Sunday, November 14, 2004

Don’t you just love the destruction of the English language by PR ‘spokespeople’ and spin doctors? In a news item today, some joker from the booze industry described bouncers as ‘door supervisors’. And what some of us would call the ‘nightlife’ [or even ‘binge drinking’] he termed ‘the night-time economy’. Makes it all very harmless and beneficial, doesn’t it? Though not, I suppose, for those who’ve been punched in the face by a tired and emotional ‘contributor to the night-time economy’. Or ‘drunken slob’ as we used to call them.

Gibraltar has decided to follow the example of Catalunia and seek separate ‘national’ status in the world federation of ‘hockey on skates’, whatever that is. Needless to say, this has sent the Spanish government into a paroxysm of fury as it is already trying to get the Catalunia decision rversed. If this process of separate identification continues - as it surely will - within a hundred years every little hamlet in Europe will be a satrapy of Rome. Sorry, Brussels.

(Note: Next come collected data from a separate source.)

Simulation summary

monoclinic Mo3Al2Ge4 (space group C2, No. 5) was studied in r2SCAN, where its shear modulus G equals 127 GPa and its Young's modulus equals 308 GPa.

orthorhombic RhIr2V3O12 (space group Imm2, No. 44) was studied in r2SCAN+U, where its shear modulus G equals 53 GPa and its Young's modulus equals 137 GPa.

Within r2SCAN, orthorhombic silver bismuth sulfide (AgBiS2) (space group Pnma, No. 62) is found to have a shear modulus G of 11 GPa and a Young's modulus of 31 GPa.

monoclinic NaTi2BrCl8 (space group C2/c, No. 15) was studied in r2SCAN+U+rVV10, where its shear modulus G equals 9 GPa and its Young's modulus equals 22 GPa.

Within r2SCAN, orthorhombic Cs2K2O (space group Cmcm, No. 63) is found to have a shear modulus G of 3 GPa and a Young's modulus of 8 GPa.

Within r2SCAN, hexagonal La2Th3Sn3B (space group P63/mcm, No. 193) is found to have a shear modulus G of 35 GPa and a Young's modulus of 89 GPa.

Within r2SCAN, rhombohedral Rb3KLi2Fe2F12 (space group R3m, No. 160) is found to have a shear modulus G of 25 GPa and a Young's modulus of 64 GPa.

orthorhombic Ac2Cu2O5 (space group Pbam, No. 55) was studied in r2SCAN+U, where its shear modulus G equals 66 GPa and its Young's modulus equals 170 GPa.

Within r2SCAN, tetragonal CdIn2SnP4 (space group I-42m, No. 121) is found to have a shear modulus G of 33 GPa and a Young's modulus of 85 GPa.

Within r2SCAN, tetragonal BeGe2Si3As2 (space group P-4m2, No. 115) is found to have a shear modulus G of 63 GPa and a Young's modulus of 151 GPa.

Within r2SCAN, Cs2KCuSiTe4 (space group P212121) is found to have a shear modulus G of 9 GPa and a Young's modulus of 21 GPa.

Ta3Co20B6 (space group Fm-3m) was studied in r2SCAN, where its shear modulus G equals 126 GPa and its Young's modulus equals 327 GPa.

monoclinic Sc3Hf4N8 (space group C2/m, No. 12) was studied in r2SCAN, where its shear modulus G equals 168 GPa and its Young's modulus equals 403 GPa.

ScTiB4 (space group P6/mmm) was studied in r2SCAN, where its shear modulus G equals 238 GPa and its Young's modulus equals 528 GPa.

Within r2SCAN, tetragonal Li2CaAg4 (space group I4/mmm, No. 139) is found to have a shear modulus G of 18 GPa and a Young's modulus of 48 GPa.

orthorhombic NiTi2O5 (space group Cmcm, No. 63) was studied in r2SCAN+U, where its shear modulus G equals 75 GPa and its Young's modulus equals 197 GPa.

monoclinic Pt2VO6 (space group C2/m, No. 12) was studied in r2SCAN+U, where its shear modulus G equals 63 GPa and its Young's modulus equals 171 GPa.

Within r2SCAN, NiAs-type beryllium selenide is found to have a shear modulus G of 21 GPa and a Young's modulus of 60 GPa.

Within r2SCAN+D4, rhombohedral PtTe (space group R-3m, No. 166) is found to have a shear modulus G of 9 GPa and a Young's modulus of 24 GPa.

orthorhombic KNaLiAs (space group Pmn21, No. 31) was studied in r2SCAN, where its shear modulus G equals 10 GPa and its Young's modulus equals 24 GPa.

Within PBEsol, Ta2Nb2V7Ge (space group P-3m1) is found to have a shear modulus G of 76 GPa and a Young's modulus of 203 GPa.

Within r2SCAN+U, orthorhombic NiPt3O4 (space group Cmmm, No. 65) is found to have a shear modulus G of 49 GPa and a Young's modulus of 136 GPa.

fluorite-type copper dialuminide was studied in PBEsol, where its shear modulus G equals 60 GPa and its Young's modulus equals 152 GPa. In the lab, CuAl2 (I4/mcm) shows a shear modulus of 41.4 GPa (4.2 K, ultrasonic pulse-echo). In the lab, CuAl2 (body-centred tetragonal, I4/mcm) shows a Young's modulus of 105 GPa.

Within r2SCAN+rVV10, orthorhombic Er15Ga2Si14 (space group Pmma, No. 51) is found to have a shear modulus G of 71 GPa and a Young's modulus of 172 GPa.

cubic HfRuTe (space group F-43m, No. 216) was studied in r2SCAN, where its shear modulus G equals 67 GPa and its Young's modulus equals 175 GPa.

triclinic CsIn5(TeO3)4Br8 (space group P1, No. 1) was studied in r2SCAN+rVV10, where its shear modulus G equals 15.4 GPa and its Young's modulus equals 38.6 GPa.

tetragonal AlSi2C4P (space group I-42m, No. 121) was studied in r2SCAN, where its shear modulus G equals 188 GPa and its Young's modulus equals 438 GPa.

Within r2SCAN, ScGe (space group Cmcm) is found to have a shear modulus G of 64 GPa and a Young's modulus of 158 GPa.

Within r2SCAN+rVV10, orthorhombic InAl2Sb3 (space group Imm2, No. 44) is found to have a shear modulus G of 29 GPa and a Young's modulus of 73 GPa.

Within r2SCAN, orthorhombic Mg2ZnN2 (space group Ibca, No. 73) is found to have a shear modulus G of 80 GPa and a Young's modulus of 200 GPa.

Within r2SCAN, orthorhombic CaNi2Al8 (space group Pbam, No. 55) is found to have a shear modulus G of 65 GPa and a Young's modulus of 159 GPa.

Within r2SCAN, orthorhombic Sc3InO2 (space group Pmmn, No. 59) is found to have a shear modulus G of 31 GPa and a Young's modulus of 82 GPa.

After a few years’ experience now, I’ve concluded that most Spanish companies take the view that you’re important until you’ve been bribed to become a customer and then don’t care a fig how much they annoy you after that. The latest example of this is the difficulty faced in changing broadband providers. As with getting rid of your leased phone, you are presented with an obstacle course which will exhaust you both mentally and financially. In the worst case, you're left without any service at all for 6 months. I don’t suppose Spain is the only country in the world where suppliers lock you in and then rely on sloth and inertia to keep you, however hacked off you are; but they’re assisted here by the fact that consumer advice bodies are, as yet, poorly developed. And newspapers don’t go in for such things as comparing the tariffs of all the mobile phone companies and warning you of the hidden – and possibly illegal – charges. By the time you’ve been hit with these, it’s a tad too late. I’m not, of course, suggesting that British or American companies are virtuous by nature; but in the never-ending battle between supplier and consumer, they do have fewer cards stacked in their favour.

And finally, a plea for help. An advert in El Mundo today for a Smartcar tells me that it is a ‘forfour’ and that it has ‘fliping’ with this feature. I guess that ‘forfour’ means ‘4x4’ and is favoured because it’s both English [almost] and snappier than ‘todotereno’. But I’ve no idea what ‘fliping’ might be. Any experts out there?